LCM of $n$ consecutive natural numbers

Question

Is there an efficient way to calculate the least common multiple of $n$ consecutive natural numbers? For example, suppose $a = 3$ and $b = 5$, and you need to find the LCM of $(3,4,5)$. Then the LCM of $3,4$ and $5$ is $60$. Is there an efficient way to do this for arbitrary $a$ and $b (a\leq b)$ that is more efficient than the naive approach$?$

Edit: What if I know the LCM of (1,2,3,4,..a) and the LCM of (1,2,3,..b). Is it possible to get the LCM of (a,a+1,..b) ?

Answer 1

A very interesting trick to find $LCM$,though its not exactly the same as your question.It does not deal with consecutive set of numbers.-

Let the numbers are-$(8,12).$

Steps:-

1.Find their $GCD$-Here it is $4.$

2.Now divide any of the given numbers by the $GCD$.Let us divide $8$ by $4$ here.It is equal to $2$.

3.Now,multiply it by the other number.Here it is $2*12=24$.It's your LCM.

Answer 2

To find the $\text{lcm}$ of the first $n$ natural numbers, we can use the relation $n-1=\sum_{k=2}^{n}{e^{2i\pi Q}}$ and solve for $Q$ using numerical methods. This ends up getting quite tricky. We need to find the zeroes of the function $U(Q)=\sqrt{\left(\sum_{k=2}^n{\cos{\frac{2\pi Q}{k}}}\right)^2+\left(\sum_{k=2}^n{\sin{\frac{2\pi Q}{k}}}\right)^2}+1-n$. Finding the first root after $Q=0$ is quite difficult because the function is non-differential at many points. In fact, interpolation is no use either because the function oscillates at a rate approximately proportional to simply searching over $\mathbb Z$. That said, we can still find the $\text{lcm}$ for small enough $n$ by searching the utility space linearly over $\mathbb Z$.

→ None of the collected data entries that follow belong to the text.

Calculated properties

According to MACE-MPA-0 (machine-learned potential), BaSrNb2O6 (space group Fm-3m) (-0.75% biaxial strain in the (001) plane) has an energy relative to the unstrained structure of 1.723 meV atom⁻¹ and a direction-averaged in-plane stress σ_ip (positive for tension) of -2.685 GPa.

According to DFT (PBE), ordered In₀.₄Al₀.₆N (space group R-3m, #166) (+1.2% biaxial strain parallel to (0001)) has a cell length a of 3.094 Å, a unit cell dimension c of 37.85 Å, a theoretical density of 6.043 g/cm3, an average nearest-neighbour interatomic distance of 2.146 Å, a shortest center-to-vertex distance in the N coordination polyhedron of 2.100 Å and a first-shell N bond distance (max.) of 2.311 Å.

At the LDA (VWN) level, Ru₇Co (space group Im-3m, #229) (remark: doubtful) shows a density of states N(E) averaged over approximately E_F ± 0.2 eV of 2.242 states/eV per atom.

According to PBE+U, Gd3Au6Al2 (space group Im-3m) has a cell length a of 9.906 Å.

At the SCAN level, TaRuC₂ (space group P4/mmm, #123) shows a density of states N(E) averaged over approximately E_F ± 0.2 eV of 0.471 states/eV per atom, a Fermi velocity averaged over the Fermi surface of 3.384 10⁵ m/s, a spin polarization ratio near the Fermi energy of -43.80 % and a maximum site-projected spin moment of 0.692 μ_B.

At the SevenNet-l3i5 (machine-learned potential) level, Hf₇NbC₄ (space group R3m, #160) shows an incompressibility of 137 GPa.

According to rev-vdW-DF2, ordered Si₃.₅Ge₁.₅C₂ (space group R3m, #160) (pressurized to 1.5 GPa) has a ΔV/V of -1.556 %.

According to DFT (PBEsol), M'-YTaO4 (space group P2/c) (started as P2/c) has a computed minimum direct band gap of 4.369 eV. In experiments on YTaO4 (C2/c), the band gap is 5.0 eV (transmittance).

According to DFT (PBEsol), a two-dimensional crystal of boron nitride has an average in-plane Young's modulus of the sheet of 276.8 N/m.

At the DFT (PBEsol) level, MnFePdNi5 (space group Immm) (-1.2% biaxial strain in the (010) plane) shows a density of states N(E) averaged over approximately E_F ± 0.2 eV of 0.764 states/eV per atom, a spin polarization ratio near the Fermi energy of -32.81 %, a maximum site-projected spin moment of 3.144 μ_B, an energy relative to the unstrained structure of 4.124 meV atom⁻¹ and a direction-averaged in-plane stress σ_ip (positive for tension) of -4.911 GPa.

According to DFT (PBEsol), Hf₃Nb₃Al₆C₁₀ (space group P-3m1, #164) has a theoretical density of 7.237 g/cm3, an average nearest-neighbour interatomic distance of 2.103 Å, a cell length a of 3.285 Å, a unit cell dimension c of 26.92 Å and an avg. 1NN shell distance (Nb site) of 2.248 Å.

According to SevenNet-0 (machine-learned potential), Pb₆OSe₅ (space group C2/m, #12) has an arithmetic mean of the Voigt and Reuss shear moduli of 13.50 GPa and a Hill Young's modulus E_H of 34.62 GPa.

According to r2SCAN meta-GGA, molybdenum monoarsenide (space group I4₁md, #109) (lattice parameters set to TaAs values) has an average nearest-neighbour interatomic distance of 2.615 Å and a mean distance between the molybdenum site and the 6 closest atoms of 2.618 Å.

According to PET-OMat-S (machine-learned potential), InScZnO₄ (space group R3m, #160) (+0.8% biaxial strain parallel to (11-20)) has an energy relative to the unstrained structure of 1.026 meV atom⁻¹ and a direction-averaged in-plane stress σ_ip (positive for tension) of 1.592 GPa.

At the rVV10 level, protactinium(V) oxybromide (space group C2/m, #12) (shear strain of +1.2% between the [100] and [010] directions) (remark: doubtful) shows a hole effective mass m_h* harmonically averaged over directions of 2.073 m0.

At the TPSS level, Hf₂CrN₃ (space group I4/mmm, #139) shows a density of states N(E) averaged over approximately E_F ± 0.2 eV of 0.353 states/eV per atom, a spin polarization ratio near the Fermi energy of 9.40 % and a maximum site-projected spin moment of 2.599 μ_B.

According to PET-OMat-S (machine-learned potential), In₂AlAs₃ (space group I-4m2, #119) (-2.4% biaxial strain parallel to (110)) has a lowest optical phonon frequency at Γ (imaginary shown as negative) of 48.28 cm-1.

According to DFT-LDA, Sc2AlN3 (space group I-4m2) has an incompressibility of 169 GPa.

At the HSE06@PBE level, GeSi₂N₄ (space group Cc, #9) (under uniaxial strain of -2.4% in the [010] direction) shows a computed energy band gap of 4.85 eV.

According to HSE06@PBE, CuAu-ordered InGaP2 (space group P-4m2) has a computed minimum direct band gap of 1.484 eV. Experimentally, Ga0.5In0.5P (alloy, F-43m) has a band gap of 1.9 eV (298 K, direct, random alloy (disordered Ga/In)).

At the DFT (PBEsol) level, LiInIr₄O₈ (space group F-43m, #216) shows a density of states N(E) averaged over approximately E_F ± 0.4 eV of 0.324 states/eV per atom.

At the PET-MAD-S 1.6 (machine-learned potential) level, Ca2PCl (space group P3m1) shows a single-crystal elastic constant C44 of 2.09 GPa and a Hill-averaged Poisson ratio of 0.388.

According to r2SCAN meta-GGA, ordered Mg₀.₅Cd₁.₅CuO₃ (space group P3m1, #156) has an average volume per atom of 13.6 Å³/atom.

At the SevenNet-0 (machine-learned potential) level, GeCO4 (space group C2) shows an incompressibility of 60 GPa.

At the HSE06 hybrid DFT level, ordered Sc₀.₄In₀.₂Al₀.₄N (space group Imm2, #44) (Imm2 chemical order, 68% hetero-pairs) (remark: doubtful: it includes the strain energy of another functional's geometry) shows an energy measured from that of the Imm2 ordering with an unlike-pair fraction of 37% of 39.67 meV atom⁻¹.

At the PET-OMat-S (machine-learned potential) level, KScSTe (space group R3m, #160) shows an average volume per atom of 27.8 Å³/atom.

According to revPBE, Ti₃W₃SiGe₂ (space group P-62m, #189) has a N(E_F) of 0.879 states/eV per atom.

At the DFT (PBE) level, Zn₃SeTe₂ (space group P-3m1, #164) shows a density of states N(E) averaged over approximately E_F ± 0.2 eV of 0.416 states/eV per atom.

At the PBE+D3(BJ) level, In4Te5O (space group Cm) shows a computed energy band gap of 0.66 eV.

At the r2SCAN meta-GGA level, loellingite iron diarsenide shows a Debye temperature Θ_D from the average sound velocity of 543.4 K. When it is measured, the Debye temperature is 510 K (single crystal, calorimetric, specific heat).

According to AM05, MoSiC₂ (space group P6₃mc, #186) has a density of states N(E) averaged over approximately E_F ± 0.2 eV of 0.347 states/eV per atom.

At the DFT (PBE) level, InBP₂ (space group P-4m2, #115) shows an average volume per atom of 18.0 Å³/atom.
Task: estimate the HSE06 hybrid DFT result for YBiO3 in P3m1 (1 + 1 superlattice).
Answer: formation energy -2.4 eV/atom

Task: estimate the r2SCAN meta-GGA result for BaHMgSb in P4/nmm, #129.
Answer: formation energy -0.9 eV/atom

Task: estimate the HSE06 hybrid DFT result for Al4PdRh in P4/nmm, #129 (2 + 2 superlattice) (remark: doubtful: it includes the strain energy of another functional's geometry).
Answer: formation energy -0.8 eV/atom

Task: estimate the SevenNet-0 (machine-learned potential) result for Co2PtCu3 in Amm2.
Answer: formation energy 0.1 eV/atom

Task: estimate the r2SCAN meta-GGA result for CdRu2Y3 in P4/mmm, #123.
Answer: formation energy -0.4 eV/atom

Task: estimate the PET-OMat-S (machine-learned potential) result for LiNaNb2Se6 in Amm2, #38.
Answer: formation energy -0.7 eV/atom

Q: What does DFT-LDA give for Nb2S in P4/nmm, #129 (remark: doubtful: it includes the strain energy of another functional's geometry)?
A: The formation energy is -0.8 eV/atom.

Q: What does rev-vdW-DF2 give for H2In2SSe in P-1, #2 (2 + 2 superlattice)?
A: The formation energy is -0.3 eV/atom.

Q: What does DFT (PBEsol) give for AuCaCuSn2 in P2/m, #10 (1 + 1 superlattice)?
A: The formation energy is -0.4 eV/atom.

Q: What does optB88-vdW give for Fe2CoPt in P-6m2?
A: The formation energy is 0.0 eV/atom.

Task: estimate the r2SCAN meta-GGA result for CoNiSi in Pnma (remark: doubtful: it includes the strain energy of another functional's geometry).
Answer: formation energy -0.4 eV/atom

Task: estimate the DFT (PBEsol) result for delafossite AgO2Sc.
Answer: formation energy -2.3 eV/atom

Task: estimate the HSE06 hybrid DFT result for AgLa4MgPb2 in P4/nmm, #129 (2 + 2 superlattice).
Answer: formation energy -0.5 eV/atom

Task: estimate the HSE06 hybrid DFT result for monoclinic Ba2BiO6Sb (1 + 1 superlattice).
Answer: formation energy -2.1 eV/atom

Task: estimate the HSE06 hybrid DFT result for CdMg4Ti2Zn in P4/mmm, #123 (2 + 2 superlattice).
Answer: formation energy 0.1 eV/atom

Q: What does HSE06 hybrid DFT give for Al3CuSc2 in P3m1, #156 (remark: doubtful: it includes the strain energy of another functional's geometry)?
A: The formation energy is -0.5 eV/atom.

Q: What does DFT (PBEsol) give for CoGeZn in Amm2, #38?
A: The formation energy is -0.1 eV/atom.

Q: What does MACE-MPA-0 (machine-learned potential) give for Ir3Ru3V2 in R-3m, #166 (1 + 1 superlattice)?
A: The formation energy is -0.3 eV/atom.

Task: estimate the rVV10 result for CdCN2 in R-3m.
Answer: formation energy 0.0 eV/atom

Task: estimate the DFT (PBEsol) result for Lu2SbAs in R-3m.
Answer: formation energy -1.2 eV/atom

Q: What does PET-OMat-S (machine-learned potential) give for Mg2PN3 in Cmc21?
A: The formation energy is -1.0 eV/atom.

Q: What does r2SCAN meta-GGA give for Nb2Ta2AlGa in P-6m2 (1 + 1 superlattice)?
A: The formation energy is -0.2 eV/atom.

Q: What does DFT-LDA give for 3R-NbS2 in R3m (remark: doubtful: it includes the strain energy of another functional's geometry)?
A: The formation energy is -1.3 eV/atom.
As measured, NbS2 (phase not stated) has a formation enthalpy of -356 kJ/mol (298.15 K).

Task: estimate the HSE06 hybrid DFT result for niobium arsenide in I4_1md, #109.
Answer: formation energy -0.9 eV/atom

Q: What does SevenNet-l3i5 (machine-learned potential) give for yttrium tantalate in Cmc2_1, #36?
A: The formation energy is -3.2 eV/atom.
In the lab, YTaO4 (M' monoclinic, P2/c) shows a formation enthalpy of -2067 kJ/mol, or -3.571 eV/atom (powder, 298 K, oxide melt solution calorimetry with literature oxide enthalpies).

Q: What does DFT-LDA give for RbZnAs in P63/mmc?
A: The formation energy is -0.4 eV/atom.

Q: What does RPA@r²SCAN give for HfRh2P2 in P-3m1?
A: The formation energy is -0.9 eV/atom.

Q: What does DFT (PBEsol) give for Mn2CoNiSi2 in P21/c (2 + 2 superlattice)?
A: The formation energy is -0.5 eV/atom.

Task: estimate the LAK result for Ir3Rh3Sn2 in R-3m, #166 (1 + 1 superlattice) (remark: doubtful: it includes the strain energy of another functional's geometry).
Answer: formation energy -0.1 eV/atom

Q: What does RPA@r²SCAN give for ScRh2NiB in P4/mmm?
A: The formation energy is -0.7 eV/atom.

Q: What does RPA@PBEsol give for Fe2SiZn in P4/mmm, #123 (remark: doubtful: it includes the strain energy of another functional's geometry)?
A: The formation energy is -0.1 eV/atom.

Q: What does DFT (PBEsol) give for CCoMgRu2 in P4/mmm, #123?
A: The formation energy is 0.0 eV/atom.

For example, to find the $\text{lcm}$ of $\{1,2,3, . . . 10\}$, we compute $U(Q)_{|n=10}$ starting at $Q=1$ and continue until $U(Q)_{|n=10}$ is close enough to $0$. Taking roughly $15$ms on my machine, the number $1154160$ is produced. This is one answer to your question on a way to compute the LCM using a root finding algorithm. However, while thinking of ways to restrict the search space of the algorithm, I discovered a closed form solution to the problem, which I will post as a separate answer.

Answer 3

$$\text{lcm}{\left\{1,2,3,...,N\right\}}=\prod_{p\in\text{prime}}{p^{\lfloor\log_pn\rfloor}}$$

For example, $\text{lcm}\{1,2,3,...,40\}=5342931457063200$